Can you look at yourself in the mirror and say: "I have contributed to the sexual assault of a woman?" If you're like me, not only is the answer no, but the very question is offensive. Me, contribute to someone's rape? Never. How dare you! To buttress our responses, we quickly point to other targets. We might blame the victim, pornography, out-of-control men, the media, the courts, or something else--but whatever it is, we make sure that we stay out of harm's way. We know who we are, and we know that it couldn't possibly be us. After all, we're reading a law review article. We're educated. We're working for change. We are open-minded. We are the good guys here ... aren't we?

Through a series of publications over the past decade, led in part by Jon Hanson and his colleagues at Harvard Law School's Project on Law and Mind Sciences, scholars have begun to challenge legal academia to confront a discomforting possibility: we don't know ourselves as well as we think we do. Through a situationist approach to legal analysis, Hanson and his collaborators have challenged us to think not only about the law, but about ourselves as well. (2) In this article, I employ a situationist approach to revisit the laws of rape and sexual assault.

● ● ● ● ● ● ●

- Your assignment
In the passage on rape law and situationism, which five specific targets are named in the sentence that begins "We might blame"?

● ● ● ● ● ● ●

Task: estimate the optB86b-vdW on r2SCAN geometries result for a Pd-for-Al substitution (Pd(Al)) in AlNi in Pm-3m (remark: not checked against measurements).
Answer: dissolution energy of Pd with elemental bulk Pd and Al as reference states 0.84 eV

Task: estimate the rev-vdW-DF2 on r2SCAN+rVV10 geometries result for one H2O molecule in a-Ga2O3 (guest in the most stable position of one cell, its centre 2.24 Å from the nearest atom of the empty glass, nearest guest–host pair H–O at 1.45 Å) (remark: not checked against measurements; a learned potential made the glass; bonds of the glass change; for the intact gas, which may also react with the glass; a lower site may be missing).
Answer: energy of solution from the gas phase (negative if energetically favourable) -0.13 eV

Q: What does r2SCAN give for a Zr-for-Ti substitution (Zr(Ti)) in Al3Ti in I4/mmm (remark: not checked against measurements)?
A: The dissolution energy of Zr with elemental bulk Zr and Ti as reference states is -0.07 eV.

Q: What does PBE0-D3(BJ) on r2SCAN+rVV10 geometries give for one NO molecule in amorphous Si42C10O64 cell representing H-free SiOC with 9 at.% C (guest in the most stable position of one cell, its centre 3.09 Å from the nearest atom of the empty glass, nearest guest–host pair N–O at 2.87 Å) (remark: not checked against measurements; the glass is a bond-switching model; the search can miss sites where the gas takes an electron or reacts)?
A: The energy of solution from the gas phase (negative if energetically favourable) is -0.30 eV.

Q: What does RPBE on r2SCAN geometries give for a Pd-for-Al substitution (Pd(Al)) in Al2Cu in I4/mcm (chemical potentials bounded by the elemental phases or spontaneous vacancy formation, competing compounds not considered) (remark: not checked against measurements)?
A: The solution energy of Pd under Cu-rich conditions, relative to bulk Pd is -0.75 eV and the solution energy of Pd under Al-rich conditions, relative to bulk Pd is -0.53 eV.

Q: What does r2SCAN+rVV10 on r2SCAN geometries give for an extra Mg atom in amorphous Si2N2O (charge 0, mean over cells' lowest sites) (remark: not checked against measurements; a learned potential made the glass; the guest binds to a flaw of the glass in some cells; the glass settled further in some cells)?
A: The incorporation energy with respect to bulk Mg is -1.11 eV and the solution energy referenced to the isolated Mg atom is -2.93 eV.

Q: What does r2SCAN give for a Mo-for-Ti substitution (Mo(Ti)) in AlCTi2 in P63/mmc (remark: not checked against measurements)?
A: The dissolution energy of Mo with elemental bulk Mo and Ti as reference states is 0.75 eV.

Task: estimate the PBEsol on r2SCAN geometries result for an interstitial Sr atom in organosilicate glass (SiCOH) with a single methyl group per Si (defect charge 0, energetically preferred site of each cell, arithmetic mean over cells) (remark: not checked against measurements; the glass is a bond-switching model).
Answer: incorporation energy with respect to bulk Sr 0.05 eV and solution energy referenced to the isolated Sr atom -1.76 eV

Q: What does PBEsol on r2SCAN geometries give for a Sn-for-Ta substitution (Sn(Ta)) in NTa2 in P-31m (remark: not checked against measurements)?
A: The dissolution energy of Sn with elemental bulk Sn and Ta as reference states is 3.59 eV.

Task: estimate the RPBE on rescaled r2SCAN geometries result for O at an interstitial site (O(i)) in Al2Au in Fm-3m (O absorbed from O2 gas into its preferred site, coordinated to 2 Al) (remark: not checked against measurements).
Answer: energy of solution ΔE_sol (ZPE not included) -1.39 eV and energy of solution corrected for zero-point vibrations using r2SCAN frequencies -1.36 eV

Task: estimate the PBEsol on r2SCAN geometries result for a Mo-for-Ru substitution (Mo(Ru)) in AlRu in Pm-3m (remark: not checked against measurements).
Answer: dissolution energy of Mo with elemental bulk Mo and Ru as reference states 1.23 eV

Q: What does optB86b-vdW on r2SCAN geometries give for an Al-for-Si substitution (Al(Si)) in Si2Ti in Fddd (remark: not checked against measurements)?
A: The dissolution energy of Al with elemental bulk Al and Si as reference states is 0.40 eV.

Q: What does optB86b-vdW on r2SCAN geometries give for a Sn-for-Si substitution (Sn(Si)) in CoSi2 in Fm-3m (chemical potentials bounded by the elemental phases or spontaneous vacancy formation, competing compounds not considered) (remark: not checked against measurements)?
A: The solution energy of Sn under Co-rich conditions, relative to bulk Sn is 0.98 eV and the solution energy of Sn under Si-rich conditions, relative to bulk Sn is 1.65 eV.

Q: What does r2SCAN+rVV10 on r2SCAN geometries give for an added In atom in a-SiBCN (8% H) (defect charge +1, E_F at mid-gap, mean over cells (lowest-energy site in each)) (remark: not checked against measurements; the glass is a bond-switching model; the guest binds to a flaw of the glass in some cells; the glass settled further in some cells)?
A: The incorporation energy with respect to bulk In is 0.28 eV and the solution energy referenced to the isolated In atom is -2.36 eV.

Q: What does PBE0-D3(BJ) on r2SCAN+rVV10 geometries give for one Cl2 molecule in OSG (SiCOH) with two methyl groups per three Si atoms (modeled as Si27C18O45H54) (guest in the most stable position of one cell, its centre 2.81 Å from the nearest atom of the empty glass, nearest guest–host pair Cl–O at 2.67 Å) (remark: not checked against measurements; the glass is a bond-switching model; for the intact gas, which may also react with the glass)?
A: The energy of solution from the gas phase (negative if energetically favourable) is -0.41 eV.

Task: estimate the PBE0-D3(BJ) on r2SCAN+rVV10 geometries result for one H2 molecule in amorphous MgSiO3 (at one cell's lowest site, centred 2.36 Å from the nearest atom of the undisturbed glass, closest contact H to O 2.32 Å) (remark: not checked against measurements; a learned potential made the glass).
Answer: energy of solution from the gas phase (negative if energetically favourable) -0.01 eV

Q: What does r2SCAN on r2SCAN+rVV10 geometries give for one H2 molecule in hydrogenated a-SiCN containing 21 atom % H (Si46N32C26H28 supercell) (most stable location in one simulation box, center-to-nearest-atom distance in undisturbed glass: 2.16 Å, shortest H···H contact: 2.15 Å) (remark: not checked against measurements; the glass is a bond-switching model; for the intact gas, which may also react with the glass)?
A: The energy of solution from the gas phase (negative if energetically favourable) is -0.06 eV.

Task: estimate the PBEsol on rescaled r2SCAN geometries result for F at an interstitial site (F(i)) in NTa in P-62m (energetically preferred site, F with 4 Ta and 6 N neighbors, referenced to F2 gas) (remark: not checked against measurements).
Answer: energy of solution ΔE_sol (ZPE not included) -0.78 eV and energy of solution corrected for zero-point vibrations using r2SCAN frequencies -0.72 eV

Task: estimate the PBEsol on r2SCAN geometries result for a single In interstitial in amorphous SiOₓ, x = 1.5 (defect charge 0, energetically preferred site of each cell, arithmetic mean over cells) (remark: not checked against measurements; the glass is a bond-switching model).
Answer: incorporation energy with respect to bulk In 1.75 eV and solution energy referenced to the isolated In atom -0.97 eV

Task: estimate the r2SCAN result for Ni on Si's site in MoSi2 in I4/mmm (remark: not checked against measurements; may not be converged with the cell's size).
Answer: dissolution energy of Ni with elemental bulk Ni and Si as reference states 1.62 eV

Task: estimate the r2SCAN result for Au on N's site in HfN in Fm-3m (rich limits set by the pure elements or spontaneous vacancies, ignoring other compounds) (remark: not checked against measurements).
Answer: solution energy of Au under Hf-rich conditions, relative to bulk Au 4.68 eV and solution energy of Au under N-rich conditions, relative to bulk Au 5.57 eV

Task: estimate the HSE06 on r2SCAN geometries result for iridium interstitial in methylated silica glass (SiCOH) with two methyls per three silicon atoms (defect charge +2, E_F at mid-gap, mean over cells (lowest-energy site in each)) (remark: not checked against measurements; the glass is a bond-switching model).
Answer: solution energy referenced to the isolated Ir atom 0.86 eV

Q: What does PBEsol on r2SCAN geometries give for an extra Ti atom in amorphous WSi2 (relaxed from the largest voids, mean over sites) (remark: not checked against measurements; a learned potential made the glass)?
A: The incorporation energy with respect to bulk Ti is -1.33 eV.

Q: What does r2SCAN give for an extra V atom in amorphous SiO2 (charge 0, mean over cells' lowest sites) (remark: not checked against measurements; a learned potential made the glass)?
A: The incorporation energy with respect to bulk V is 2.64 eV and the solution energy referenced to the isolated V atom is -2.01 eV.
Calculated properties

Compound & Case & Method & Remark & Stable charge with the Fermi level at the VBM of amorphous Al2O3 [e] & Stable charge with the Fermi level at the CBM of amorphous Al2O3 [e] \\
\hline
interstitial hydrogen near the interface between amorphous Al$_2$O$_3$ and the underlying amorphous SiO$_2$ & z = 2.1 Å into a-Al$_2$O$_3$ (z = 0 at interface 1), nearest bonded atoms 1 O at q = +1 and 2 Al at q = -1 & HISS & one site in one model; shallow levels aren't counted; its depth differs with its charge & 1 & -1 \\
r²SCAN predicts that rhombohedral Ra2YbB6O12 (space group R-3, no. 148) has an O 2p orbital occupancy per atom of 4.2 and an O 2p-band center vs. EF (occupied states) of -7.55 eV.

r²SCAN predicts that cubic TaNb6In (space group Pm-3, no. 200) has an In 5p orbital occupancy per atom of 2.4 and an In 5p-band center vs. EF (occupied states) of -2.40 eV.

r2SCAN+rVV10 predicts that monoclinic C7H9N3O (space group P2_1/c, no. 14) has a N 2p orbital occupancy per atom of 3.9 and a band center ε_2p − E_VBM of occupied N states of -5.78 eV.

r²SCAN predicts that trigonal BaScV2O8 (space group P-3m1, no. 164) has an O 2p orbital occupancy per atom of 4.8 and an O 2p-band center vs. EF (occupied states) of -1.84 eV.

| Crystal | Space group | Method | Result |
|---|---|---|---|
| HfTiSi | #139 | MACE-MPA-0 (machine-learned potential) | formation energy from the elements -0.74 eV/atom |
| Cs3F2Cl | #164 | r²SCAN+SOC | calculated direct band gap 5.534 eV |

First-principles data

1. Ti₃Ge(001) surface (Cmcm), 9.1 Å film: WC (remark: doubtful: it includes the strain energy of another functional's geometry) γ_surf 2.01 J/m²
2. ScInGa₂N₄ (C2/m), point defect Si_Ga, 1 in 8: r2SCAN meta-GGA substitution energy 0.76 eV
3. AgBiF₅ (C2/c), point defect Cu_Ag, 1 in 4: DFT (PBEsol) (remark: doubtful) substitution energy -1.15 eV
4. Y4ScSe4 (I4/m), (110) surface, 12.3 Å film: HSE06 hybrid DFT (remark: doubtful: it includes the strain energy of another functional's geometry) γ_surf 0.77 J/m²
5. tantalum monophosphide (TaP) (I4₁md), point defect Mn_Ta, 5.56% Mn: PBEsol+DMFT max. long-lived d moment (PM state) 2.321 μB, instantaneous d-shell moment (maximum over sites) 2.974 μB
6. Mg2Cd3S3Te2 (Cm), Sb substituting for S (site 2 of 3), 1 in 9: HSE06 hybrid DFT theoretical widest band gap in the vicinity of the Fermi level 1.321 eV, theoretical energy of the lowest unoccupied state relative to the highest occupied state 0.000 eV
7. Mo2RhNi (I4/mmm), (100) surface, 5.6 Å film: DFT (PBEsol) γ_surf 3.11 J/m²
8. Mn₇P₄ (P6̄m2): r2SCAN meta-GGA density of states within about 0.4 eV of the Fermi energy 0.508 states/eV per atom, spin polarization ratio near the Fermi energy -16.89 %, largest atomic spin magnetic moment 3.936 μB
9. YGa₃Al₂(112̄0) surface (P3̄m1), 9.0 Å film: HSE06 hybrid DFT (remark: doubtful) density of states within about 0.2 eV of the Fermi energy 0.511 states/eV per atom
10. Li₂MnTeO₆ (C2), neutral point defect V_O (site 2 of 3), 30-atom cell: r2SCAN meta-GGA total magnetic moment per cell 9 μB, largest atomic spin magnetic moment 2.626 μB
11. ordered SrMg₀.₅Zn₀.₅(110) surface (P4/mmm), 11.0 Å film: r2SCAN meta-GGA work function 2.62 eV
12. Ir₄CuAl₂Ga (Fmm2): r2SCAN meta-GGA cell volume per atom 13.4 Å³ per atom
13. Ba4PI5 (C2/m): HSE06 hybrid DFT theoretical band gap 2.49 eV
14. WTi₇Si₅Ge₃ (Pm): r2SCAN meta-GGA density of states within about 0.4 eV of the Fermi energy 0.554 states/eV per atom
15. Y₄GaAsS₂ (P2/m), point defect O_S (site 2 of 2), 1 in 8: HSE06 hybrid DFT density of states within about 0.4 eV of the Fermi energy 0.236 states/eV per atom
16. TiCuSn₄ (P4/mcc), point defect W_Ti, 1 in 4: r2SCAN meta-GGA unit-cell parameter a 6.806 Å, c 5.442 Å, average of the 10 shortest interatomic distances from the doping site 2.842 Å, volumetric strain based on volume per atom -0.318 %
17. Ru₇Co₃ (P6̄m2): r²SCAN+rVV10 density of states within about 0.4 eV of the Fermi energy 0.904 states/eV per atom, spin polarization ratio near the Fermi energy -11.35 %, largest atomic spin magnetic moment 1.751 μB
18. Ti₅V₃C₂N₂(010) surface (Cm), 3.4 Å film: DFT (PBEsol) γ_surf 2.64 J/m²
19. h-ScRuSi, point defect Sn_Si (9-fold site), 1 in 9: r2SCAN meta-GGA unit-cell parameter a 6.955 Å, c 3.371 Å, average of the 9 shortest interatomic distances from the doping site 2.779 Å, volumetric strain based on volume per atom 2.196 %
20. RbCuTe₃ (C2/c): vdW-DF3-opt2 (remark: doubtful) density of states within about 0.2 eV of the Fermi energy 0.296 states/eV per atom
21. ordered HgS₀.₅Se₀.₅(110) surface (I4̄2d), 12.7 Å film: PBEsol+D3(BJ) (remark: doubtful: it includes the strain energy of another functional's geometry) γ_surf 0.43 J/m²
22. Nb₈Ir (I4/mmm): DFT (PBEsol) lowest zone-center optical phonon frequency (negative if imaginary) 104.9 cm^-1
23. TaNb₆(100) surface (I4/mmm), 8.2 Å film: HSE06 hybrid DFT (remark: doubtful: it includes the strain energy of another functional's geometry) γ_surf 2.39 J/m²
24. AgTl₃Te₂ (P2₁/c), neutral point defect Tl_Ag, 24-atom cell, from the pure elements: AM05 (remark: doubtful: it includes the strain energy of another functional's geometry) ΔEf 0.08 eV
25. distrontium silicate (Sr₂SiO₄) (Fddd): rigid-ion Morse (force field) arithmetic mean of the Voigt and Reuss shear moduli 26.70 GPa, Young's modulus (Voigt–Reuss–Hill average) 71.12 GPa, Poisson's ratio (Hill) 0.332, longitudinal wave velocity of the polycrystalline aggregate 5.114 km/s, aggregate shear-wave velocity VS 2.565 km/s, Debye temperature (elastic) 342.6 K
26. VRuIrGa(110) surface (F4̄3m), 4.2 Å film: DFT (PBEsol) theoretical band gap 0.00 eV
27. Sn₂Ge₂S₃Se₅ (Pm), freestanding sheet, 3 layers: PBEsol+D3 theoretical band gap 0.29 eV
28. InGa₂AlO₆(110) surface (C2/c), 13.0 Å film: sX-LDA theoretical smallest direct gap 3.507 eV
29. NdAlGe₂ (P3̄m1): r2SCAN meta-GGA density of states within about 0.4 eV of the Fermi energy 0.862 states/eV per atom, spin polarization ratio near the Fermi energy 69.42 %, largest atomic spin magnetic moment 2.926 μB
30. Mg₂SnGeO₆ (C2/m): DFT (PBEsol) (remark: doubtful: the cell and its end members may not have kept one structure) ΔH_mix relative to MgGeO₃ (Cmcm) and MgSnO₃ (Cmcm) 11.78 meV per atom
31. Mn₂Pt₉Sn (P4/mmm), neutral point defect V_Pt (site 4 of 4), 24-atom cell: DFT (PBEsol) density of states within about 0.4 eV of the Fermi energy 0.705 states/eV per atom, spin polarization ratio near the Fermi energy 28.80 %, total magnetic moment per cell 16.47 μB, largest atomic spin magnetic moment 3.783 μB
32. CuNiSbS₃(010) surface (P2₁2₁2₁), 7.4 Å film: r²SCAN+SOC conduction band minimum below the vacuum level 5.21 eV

● ● ● ● ● ● ●

- Reply to the task
- the victim
- pornography
- out-of-control men
- the media
- the courts